Worst Advice About Debt
Worst Advice About Debt
Bad Advice: Carry a balance on your credit card each month to build your credit score. In reality, your credit card balance makes up only a small part of your overall credit score. In fact—and more importantly—your payment history on lines of credit (credit cards, car loans, student loans, mortgage) makes up a whopping 35 percent of your FICO score. Rolling over a credit card balance from month to month only forces you to spend money on interest.
Better Advice: Only open credit cards that offer perks you’ll use (hint: cashback!) and use them like debit cards: only spending what you have in the bank and always paying off the monthly balance. This will help build a strong credit score in conjuncture with on-time payments on other lines of credit.
Bad Advice: College debt is worth it. This is more of an incomplete statement than bad advice. A college degree that causes debt could be worth it if the associated career can pay off the debt and offer some level of job security. But many factors, like the economy, affect the soundness of this advice.
Better Advice: Research the expected salary of jobs you’re considering, how much debt you’ll take on to get your degree, if grad school is necessary, and the options for state vs. private school and community college. The cost of college debt may outweigh the possible benefits. Another idea is to calculate out what your payments will be post-graduation and see what you’ll miss out on by having to make those payments.
Bad Advice: A mortgage is always better than renting. A mortgage can be a smart investment in a home and in real estate—at the right time, in the right place, and for the right price. Just because it’s a loan involving real estate, doesn’t mean it’s a for-sure bet for you at this moment.
Better Advice: Know the market where you’re considering buying and living. Image what your needs will be in the near future. Will you still want to live where you are now? Could work or life take you elsewhere? Know your budget; don’t buy more than you can afford. With all of this in mind, renting at a rate within your budget might be the best move for you right now. Renting means your money isn’t as tied up, you have more options should your needs change, and you can save for other things in life (assuming your rent is lower than a mortgage payment would be).

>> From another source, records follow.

Simulation summary

| formula | space group | system | theory | shortest distance between the two Br atoms [Å] |
|---|---|---|---|---|
| Ta6S11Br | P3 | far pair | r2SCAN+D3(BJ) | 6.879 |
| Nb2Pt2S7Br | Cm | far pair | r2SCAN+D3(BJ) | 6.569 |
| V$_{4}$O$_{9}$Br | Cm | close pair | PBEsol | 3.968 |
| Pd$_{3}$Nb$_{6}$S$_{16}$Br$_{2}$ | P1 | middle pair | r2SCAN+D3(BJ) | 4.529 |
| Si$_{10}$C$_{9}$Br | Cm | far pair | r2SCAN | 5.535 |
| La$_{26}$As$_{13}$Te$_{11}$Br$_{2}$ | P1 | close pair | r2SCAN | 4.271 |
| Ti$_{15}$Te$_{10}$Br$_{2}$ | P$\bar{1}$ | far pair | r2SCAN | 4.259 |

DFT (r2SCAN) run on ferroelectric orthorhombic HfO2, interstitial bromine diffusion, path: the lowest for long-range travel along one line, charge +1 (remark: a rival form or path lies close; not checked against measurements) finished: migration volume (positive if pressure raises the barrier) = -1.7 Å³, strain derivative of the migration barrier for biaxial strain in the (001) plane (tensile positive) = 117 meV/%, strain derivative of the migration barrier for uniaxial stress along [100] (tensile strain positive) = 61 meV/%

formula & space group & system & method & remark & result \\
\hline
a-InGaZnO$_{4}$ (cooling rate 3 K/ps) & - & O atom (bonded to 3 In and 1 Ga; 3.52 Å from the defect) at interstitial H (charge -1; as H on metal; nearest metals Ga at 1.6 Å, Zn at 2.0 Å, Zn at 2.4 Å, Ga at 3.1 Å and Zn at 3.1 Å) & LAK on r2SCAN geometries & such values missed their lab check; a learned potential made the glass; usually not the lowest form at this charge & oxygen-17 quadrupolar coupling C_Q 2.93 MHz \\
wurtzite GaN & P63mc & Ga on N's site, charge 0, spin 1, about C3v symmetry, nucleus: Ga with 4 N at 1.93 to 1.96 Å, 4.98 Å from the atom with the most spin, mean of 6 alike & r2SCAN on HSE06 geometries & - & ⁶⁹Ga quadrupole coupling constant -5.66 MHz; spin-up minus spin-down electron count in the atom's Voronoi cell 0.009 electrons \\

| compound | space group | system | method | remark | result | expt. |
|---|---|---|---|---|---|---|
| rhombohedral SnGeC3 | No. 160 | - | PET-OMat-S (machine-learned potential) | without LO-TO splitting | highest zone-center phonon frequency 1040 cm⁻¹ | - |
| cubic GeTe | - | - | HSEsol | - | calculated band gap 0.37 eV | GeTe (amorphous): optical gap 0.7 eV (298 K, Tauc gap) |
| monoclinic VHfS4 | No. 12 | - | LDA | - | density of states within about 0.2 eV of the Fermi level 0.608 states/eV per atom; largest spin moment on one atom 0.000 μB | - |
| rutile-type ZrO2 | - | biaxially strained by -0.5% in the (001) plane | r2SCAN | - | calculated smallest direct gap 4.221 eV | unstrained ZrO2 (monoclinic, P21/c): smallest direct gap 5.3 eV (electron energy loss spectroscopy) |
| PbSi4C5 | P3m1 | - | PET-OMat-S (machine-learned potential) | - | lowest optical phonon at the zone centre (negative if imaginary) 71.01 cm⁻¹ | - |
| alpha-quartz GeO2 | P3221 | - | PBE | - | volume 14.0 Å³ per atom | volume 13.53 Å³/atom (diffraction) |
| TiBiFe2O6 | R3 | - | CHGNet 0.3.0 (machine-learned potential) | - | bulk modulus 110 GPa | - |
| Cs2S3 | Cmc21 | -2% biaxial strain in the (010) plane | PBEsol | - | energy relative to the unstrained cell 1.898 meV/atom; mean in-plane stress, positive in tension -0.370 GPa | - |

Bad Advice: Take on good debt, quick! The idea of good vs. bad debt is shaky at best. More accurately, the thing you are investing in might be good or bad. Either way, carrying debt inhibits you from other investments, like retirement, better health insurance, continuing education, etc.

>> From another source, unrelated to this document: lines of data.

Calculated properties

[PBE] ZnWO4 (space group P2/c): a-axis length = 4.739 Å, b-axis length = 5.819 Å, lattice parameter c = 4.978 Å, calculated density = 7.579 g/cm3, mean nearest-neighbor separation = 1.893 Å, conventional-cell β = 90.88 deg [measured: a = 4.699, b = 5.729, c = 4.937 Å (single crystal, 293 K, single-crystal X-ray diffraction, on the paper's own axes), density = 7.87 g/cm³]
[PBE] BaAg2S2 (space group P-3m1): a-axis length = 4.417 Å, lattice parameter c = 7.272 Å, calculated density = 5.638 g/cm3, mean nearest-neighbor separation = 2.777 Å, minimum interatomic distance = 2.680 Å [measured: a = 4.386, c = 7.194 Å (diffraction)]
[PBE] alpha-Zr (space group P63/mmc): a-axis length = 3.232 Å, lattice parameter c = 5.171 Å [measured: a = 3.231, c = 5.146 Å (α, hexagonal)]
[PBEsol] FeNiAs4 (space group R-3m), Si_As (4-fold site), 1 in 16: a-axis length = 4.079 Å, lattice parameter c = 19.28 Å, average distance from the impurity site to the 4 nearest atoms = 2.412 Å, volume change per atom = -1.191 %
[PBE+D3(BJ)] ordered In0.5Ga0.5S (space group P-6m2), P_S (next to 3 Ga), 25% P: a-axis length = 3.792 Å, lattice parameter c = 15.37 Å, average distance from the impurity site to the 3 nearest atoms = 2.296 Å, volume change per atom = 0.421 %
[PBE] CsRbI2 (space group R-3m): a-axis length = 5.417 Å, lattice parameter c = 26.61 Å
[PBEsol] 2H-SiC (space group P63mc), under -0.75% of biaxial strain in the (0001) plane: a-axis length = 3.052 Å, lattice parameter c = 5.068 Å [measured: unstrained SiC (2H (wurtzite), P63mc): a = 3.08, c = 5.05 Å]
[r²SCAN] ordered PbS0.8Se0.2 (space group C2/m): a-axis length = 14.10 Å, b-axis length = 4.253 Å, lattice parameter c = 10.42 Å, calculated density = 7.586 g/cm3, mean nearest-neighbor separation = 2.987 Å, conventional-cell β = 119.5 deg
[PBEsol] KLaFeTaO6 (space group P4mm), N_O (site 1 of 4), 8.33% N (remark: not the ground state): a-axis length = 3.935 Å, lattice parameter c = 7.753 Å, average distance from the impurity site to the 2 nearest atoms = 1.947 Å, volume change per atom = -1.393 %
[PBE] AuCu5 (space group P2/m): a-axis length = 4.535 Å, b-axis length = 2.711 Å, lattice parameter c = 6.405 Å, calculated density = 10.86 g/cm3, mean nearest-neighbor separation = 2.569 Å, conventional-cell β = 91.11 deg
[PBE] Cu2MnNiAs2 (space group P21/m), Sb_As (9-fold site), 12.5% Sb: a-axis length = 6.523 Å, b-axis length = 3.686 Å, lattice parameter c = 7.402 Å, average distance from the impurity site to the 9 nearest atoms = 2.672 Å, volume change per atom = 1.736 %
[PBEsol] Zr2Ga (space group I4/mcm), Zn substituting for Ga, 1 in 8: a-axis length = 6.632 Å, lattice parameter c = 5.373 Å, average distance from the impurity site to the 10 nearest atoms = 2.818 Å, volume change per atom = -0.203 %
DFT results

## AuTe2I (Pmma), -3% biaxial strain in the (001) plane
DFT (PBEsol) results
longest I bond length in the first coordination shell: 3.957 Å
out-of-plane strain ε⊥ for the (001) orientation: 3.392 %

When a (001) slab of HfNb2C2 [Immm] (terminated by C over Nb and, on the other side, terminated by Hf over C) is calculated with r2SCAN, the surface energy averaged over both terminations is 2.93 J/m2 and the mean direction-averaged surface stress (tensile positive) is 0.0 N/m. When the (10-11) surface of LiDySn [P63mc] (ending in half a plane of Li over 2 Sn and LiDy4 and, on the other side, ending in half a plane of Li over Sn) is calculated with r2SCAN, the surface energy averaged over both terminations is 1.12 J/m2 and the mean direction-averaged surface stress (tensile positive) is 0.4 N/m. We ran r2SCAN on a (10-11) slab of EuAg5 [P6/mmm] (terminated by half a plane of Ag over Ag and Ag and, on the other side, terminated by half a plane of Ag over EuAg2) and found that its surface energy averaged over both terminations is 0.91 J/m2 and its mean direction-averaged surface stress (tensile positive) is 0.6 N/m. We ran r2SCAN+rVV10 on the (01-12) surface of CrSn3Se6 [R3] (ending in half a plane of Se over Se and Se and, on the other side, ending in half a plane of Se over Se and Sn) and found that its surface energy averaged over both terminations is 0.49 J/m2 and its mean direction-averaged surface stress (tensile positive) is 0.2 N/m. When a (010) slab of PtP2O6 [Pmna] (terminated by half a plane of Pt over 2 O) is calculated with r2SCAN, the surface energy averaged over both terminations is 1.10 J/m2 and the mean direction-averaged surface stress (tensile positive) is -1.0 N/m. We ran r2SCAN on a (100) slab of LiAsO3 [C2/c] (terminated by half a plane of Li over O) and found that its surface energy averaged over both terminations is 0.44 J/m2 and its mean direction-averaged surface stress (tensile positive) is -0.4 N/m. We ran r2SCAN+rVV10 on the (010) surface of La4Se3S [Cmmm] (ending in La over 2 Se and, on the other side, ending in La2SeS over La) and found that its surface energy averaged over both terminations is 0.75 J/m2 and its mean direction-averaged surface stress (tensile positive) is 1.2 N/m. When a (110) slab of NiRu2Ga3 [Cmmm] (terminated by Ni over Ga and, on the other side, terminated by Ga over Ru) is calculated with r2SCAN, the surface energy averaged over both terminations is 2.07 J/m2 and the mean direction-averaged surface stress (tensile positive) is 1.5 N/m.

Better Advice: There are occasionally good reasons to borrow money, but as soon as you shoulder the burden of debt, it can weigh you down. Instead, research your investments, understand if debt is necessary to obtain your goal, and proceed with caution. If you can, budget and save and pay with cash.

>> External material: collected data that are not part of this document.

GGA-PBEsol run on orthorhombic Al₂PdFe₂B₂ [Cmmm, No. 65], -2.4% biaxial strain in (001), no Poisson relaxation (remark: doubtful) finished: strain energy Es = 19.35 meV atom⁻¹
optB88-vdW run on monoclinic C₂H₅O₃Re [P2₁/c, No. 14] finished: calculated direct band gap = 3.830 eV
r²SCAN run on M-type TaLuO₄ [C2/c, No. 15], (001) biaxial strain, ε = -1% finished: atomic volume = 11.8 A^3/atom; vs measured: unstrained TaLuO4 (P2/c): volume 11.92 Å³/atom (diffraction)
r2SCAN+rVV10 run on CdS [P3m1] finished: average electron effective mass = 0.15 mₑ; vs measured: CdS (hexagonal, P63mc): electron mass 0.21 m_e
vdW-DF-cx run on Cu2HgGeSe3Te [Cm] (remark: doubtful: it includes the strain energy of another functional's geometry) finished: heat of formation = -0.12 eV per atom
r²SCAN run on monoclinic C₂N₄O₄Se₃ [C2/c, No. 15] finished: average electron effective mass = 2.51 mₑ
Stillinger-Weber (force field) run on rhombohedral Zn₆S₃Se₂Te [R3m, No. 160], shear strain of +4.5% between the [0001] and [1-100] directions finished: strain energy Es = 4.117 meV atom⁻¹, tangential stress = 1.306 GPa
r²SCAN run on Sn3Ge5Si6 [Cm] finished: lattice parameter a = 13.47 Å, cell parameter along the b axis = 4.056 Å, c = 12.21 Å, ρ_calc = 4.444 g/cc, ⟨dNN⟩ = 2.442 Å, cell angle beta (conventional cell) = 96.02 °
MACE-MPA-0 (machine-learned potential) run on rhombohedral ZnNi₂IrSc₄ [R-3m, No. 166] finished: bulk modulus B = 107 GPa
PBEsol0 run on C8H6O4 [P-1], at 4 GPa finished: calculated direct band gap = 4.199 eV
r2SCAN0 run on thortveitite-type In₂Si₂O₇, at p = 3 GPa finished: calculated VBM–CBM gap = 6.11 eV
mBEEF run on Ti2Cu3 [Cmcm], +4.5% shear strain between [001] and [100] finished: net magnetization = 0.31 μB per atom
PBEsol+DMFT run on RuAl2 [I4/mmm], -0.5% uniaxial strain along [001] finished: largest local d moment surviving at long times in the paramagnet = 0.054 μB, largest equal-time local magnetic moment of any d shell = 1.382 μB, quasiparticle mass enhancement 1/Z = 1.096
vdW-DF-cx run on monoclinic NiTa₂As [P2₁/m, No. 11] (remark: doubtful: it includes the strain energy of another functional's geometry) finished: heat of formation = -0.38 eV per atom
HISS run on CO2 [P42/mnm], started as P42/mnm (remark: doubtful: it includes the strain energy of another functional's geometry) finished: energy per atom referenced to the R-3c structure = -2.32 meV atom⁻¹
HSE06 run on cubic Nb₁₅Ti [Pm-3m, No. 221], (110) biaxial strain, ε = +0.8% finished: electronic DOS in a window of about ±0.4 eV centered on the Fermi energy = 1.206 states/eV per atom, strain energy Es = 0.850 meV atom⁻¹, direction-averaged in-plane stress σip (positive for tension) = 0.914 GPa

We ran PBE0 on wurtzite CdO (ε = +2% along [11̄00], all other strain components zero) and found that its calculated direct gap E_g,dir is 1.740 eV. When unstrained CdO (rock salt, Fm-3m) is measured, the smallest direct gap is 2.3 eV.
When ScMoN₃ in Cmcm is calculated with HSE06, the calculated direct gap E_g,dir is 1.308 eV.
We ran HSE06 on Hf₂TiS₃Se₃ in P3m1 and found that its calculated direct gap E_g,dir is 1.028 eV.
When Rb₄ClBr₃ in Pm3̄m (ε = +2.4% along [110], all other strain components zero) is calculated with r2SCAN, the calculated direct gap E_g,dir is 4.934 eV.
Simulation summary

CaSc$_{2}$S$_{4}$ (Pnma) was studied in DFT-r2SCAN, where its magnetization M equals 0.0 μB per atom.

Bad Advice: Consolidate credit card debt by rolling it into refinancing your mortgage. There are several problems with this apparent “cure all” for runaway credit card debt. One—it keeps those credit cards open to be used again and to accumulated debt again. Two—it doesn’t teach good habits of self-control and budgeting. Three—it can mean you’ll pay much, much more in interest over the life of the mortgage.
Better Advice: Build a budget and work to pay off your credit card debt on your own. Negotiate a payment plan or lower interest rate with the credit card companies. This all helps engender self-restraint, teaches you about spending habits, and makes you more financially healthy overall.
Bonus Advice: Don’t let fees scare you from establishing a bank account. By being “unbanked,” you cut yourself off from many helpful financial tools. Investigate fee-free or better banking options for you, like using a credit union. Your deposits are insured, your money stays in the community, and you’ll have access to financial advisors, loans, interest-earning savings accounts, and more.